The battle had been equally hardly contested at Magenta itself. Fifteen hundred Hungarians had been captured at the farm of Cascina Nuovo, which precedes the village. Motterouge's division had been separated from Espinasse's till relieved by the Voltigeurs of the Guard under General Camon. At length the village and outbuildings were invested, the troops seized upon house, and farm, and bridge, one after another, causing the Austrians, who defended every available point with the utmost pertinacity, enormous losses. Nor were the losses sustained by the French much less. General Espinasse fell at the attack on the village, and Macmahon's division lost altogether 1500 men killed and wounded.

This hard-fought, desultory, and most sanguinary engagement only ended with the night. The Austrians-part of whom we have seen retreated the same night, and part the next morning-left behind them four cannons, two standards, and seven thousand prisoners. Twelve thousand muskets and thirty thousand knapsacks are also said to have collected on the field. General Macmahon, who decided the event by carrying the village of Magenta on the flank of the enemy, was rewarded by a marshal's bâton, with the title of Duke of Magenta.

The battle of Magenta was decisive as far as the fate of Lombardy was concerned. The Austrians hastened to evacuate Pavia and Piacenza, and after an ineffectual stand at Melegnano, they withdrew from the valleys of the Adda and Oglio, abandoning Lodi, Cremona, and Pizzighettone (Garibaldi having occupied Bergamo), as also the Roman States, and took up their olden position in the famous quadrilateral of the Mincio and the Adige-Peschiera and Mantua, Verona and Legnano-to which all eyes will be now for some time directed.

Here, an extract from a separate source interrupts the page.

Calculations on MoGaB4 [Immm] with PBEsol yield a longitudinal speed of sound in a polycrystal of 7.913 km/s, a transverse speed of sound in a polycrystal of 4.448 km/s and an elastic Debye temperature of 711.5 K. With EAM (force field), we obtain for NiAg7 intermetallic [Fm-3m] a longitudinal speed of sound in a polycrystal of 3.977 km/s, a transverse speed of sound in a polycrystal of 1.890 km/s and an elastic Debye temperature of 248.8 K. With HSE06, we obtain for V2IrRh5 intermetallic [I4/mmm] a longitudinal speed of sound in a polycrystal of 6.728 km/s, a transverse speed of sound in a polycrystal of 3.960 km/s and an elastic Debye temperature of 551.9 K. With EAM (force field), we obtain for L12 Co3Pt a longitudinal speed of sound in a polycrystal of 4.522 km/s, a transverse speed of sound in a polycrystal of 2.049 km/s and an elastic Debye temperature of 301.6 K. Calculations on the zirconium nickel silicide ZrNiSi [Imma] with PBEsol yield a longitudinal speed of sound in a polycrystal of 6.754 km/s, a transverse speed of sound in a polycrystal of 3.849 km/s and an elastic Debye temperature of 527.6 K. With PBEsol, we obtain for K4Br3Cl [Imm2] a longitudinal speed of sound in a polycrystal of 2.791 km/s, a transverse speed of sound in a polycrystal of 1.239 km/s and an elastic Debye temperature of 119.6 K. With PBEsol, we obtain for MgTe [F-43m] a longitudinal speed of sound in a polycrystal of 3.714 km/s, a transverse speed of sound in a polycrystal of 1.759 km/s and an elastic Debye temperature of 182.9 K. Calculations on La6Al3Zn2Cd intermetallic [Cmmm] with PBEsol yield a longitudinal speed of sound in a polycrystal of 3.701 km/s, a transverse speed of sound in a polycrystal of 1.992 km/s and an elastic Debye temperature of 222.6 K. Calculations on LaZnCu4 [F-43m] with PET-OMat-S (machine-learned potential) yield a longitudinal speed of sound in a polycrystal of 4.035 km/s, a transverse speed of sound in a polycrystal of 1.919 km/s and an elastic Debye temperature of 255.3 K. Calculations on MgRhPdZn intermetallic [F-43m] with MACE-MPA-0 (machine-learned potential) yield a longitudinal speed of sound in a polycrystal of 4.834 km/s, a transverse speed of sound in a polycrystal of 2.539 km/s and an elastic Debye temperature of 344.6 K. With PBEsol, we obtain for MgZnBe2Se4 [I-4] a longitudinal speed of sound in a polycrystal of 5.007 km/s, a transverse speed of sound in a polycrystal of 2.714 km/s and an elastic Debye temperature of 331.0 K. With PBEsol, we obtain for BGa5P6 [Pmm2] a longitudinal speed of sound in a polycrystal of 6.509 km/s, a transverse speed of sound in a polycrystal of 3.836 km/s and an elastic Debye temperature of 478.7 K. With PBEsol, we obtain for BaSr3Ni4Si4 [I4mm] a longitudinal speed of sound in a polycrystal of 3.521 km/s, a transverse speed of sound in a polycrystal of 2.122 km/s and an elastic Debye temperature of 244.8 K. Calculations on FePt5 intermetallic [Cmmm] with PBEsol yield a longitudinal speed of sound in a polycrystal of 4.488 km/s, a transverse speed of sound in a polycrystal of 2.202 km/s and an elastic Debye temperature of 301.5 K. With BEEF-vdW, we obtain for NaZnSb [F-43m] a longitudinal speed of sound in a polycrystal of 3.213 km/s, a transverse speed of sound in a polycrystal of 1.567 km/s and an elastic Debye temperature of 175.8 K. With r2SCAN, we obtain for Hf3Ag2AuZn6 intermetallic [Immm] a longitudinal speed of sound in a polycrystal of 3.898 km/s, a transverse speed of sound in a polycrystal of 1.801 km/s and an elastic Debye temperature of 238.3 K. Calculations on SrPd2Pt2Ag [Imm2] with PBEsol yield a longitudinal speed of sound in a polycrystal of 4.135 km/s, a transverse speed of sound in a polycrystal of 2.068 km/s and an elastic Debye temperature of 263.8 K. Calculations on W2ZnSe4 [Fd-3m] with HSE06 yield a longitudinal speed of sound in a polycrystal of 3.954 km/s, a transverse speed of sound in a polycrystal of 1.707 km/s and an elastic Debye temperature of 208.7 K. With r2SCAN, we obtain for ordered Ba0.5Sr1.5SnTe3 [Cm] a longitudinal speed of sound in a polycrystal of 3.433 km/s, a transverse speed of sound in a polycrystal of 1.998 km/s and an elastic Debye temperature of 197.5 K. With PET-MAD-S 1.6 (machine-learned potential), we obtain for SrAu4Ag intermetallic [F-43m] a longitudinal speed of sound in a polycrystal of 3.115 km/s, a transverse speed of sound in a polycrystal of 1.349 km/s and an elastic Debye temperature of 164.9 K. With MACE-MPA-0 (machine-learned potential), we obtain for YMgAl4 intermetallic [F-43m] a longitudinal speed of sound in a polycrystal of 6.040 km/s, a transverse speed of sound in a polycrystal of 3.184 km/s and an elastic Debye temperature of 393.4 K. With PBEsol, we obtain for CMo2N2Nb [Amm2] a longitudinal speed of sound in a polycrystal of 8.850 km/s, a transverse speed of sound in a polycrystal of 5.250 km/s and an elastic Debye temperature of 797.8 K. With r2SCAN, we obtain for K3La2TbS6 [C2/m] a longitudinal speed of sound in a polycrystal of 4.565 km/s, a transverse speed of sound in a polycrystal of 2.657 km/s and an elastic Debye temperature of 288.5 K. Calculations on ordered Ba0.5Ca0.5Zn0.5Mg0.5 [F-43m] with PET-OMat-S (machine-learned potential) yield a longitudinal speed of sound in a polycrystal of 3.183 km/s, a transverse speed of sound in a polycrystal of 1.794 km/s and an elastic Debye temperature of 186.0 K.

The emperor and King Victor Emmanuel, whose non-participation in the battle of Magenta caused some surprise, entered Milan in triumph at eight o'clock on the 8th of June. A Te Deum was sung on the 9th-the same day that, with the extraordinary celerity which has characterised all the movements of the French, Marshal Baraguay d'Hilliers's division was engaged in expelling the Austrians from their position at Melegnano; and the first act in a most melancholy drama may be said to have come to a close. The Po and its upper tributaries passed into the hands of a conquering army, and it will remain to be seen if the allies, who eschewed Pavia and Piacenza, and even shrank before the bold front presented by the Austrians in advance of Mortara, will meet with the same brilliant successes on the Lombardo-Venetian tributaries to the Po and their renowned strongholds, as have attended upon their hitherto clever and dashing movements.

NEW MONTHLY MAGAZINE.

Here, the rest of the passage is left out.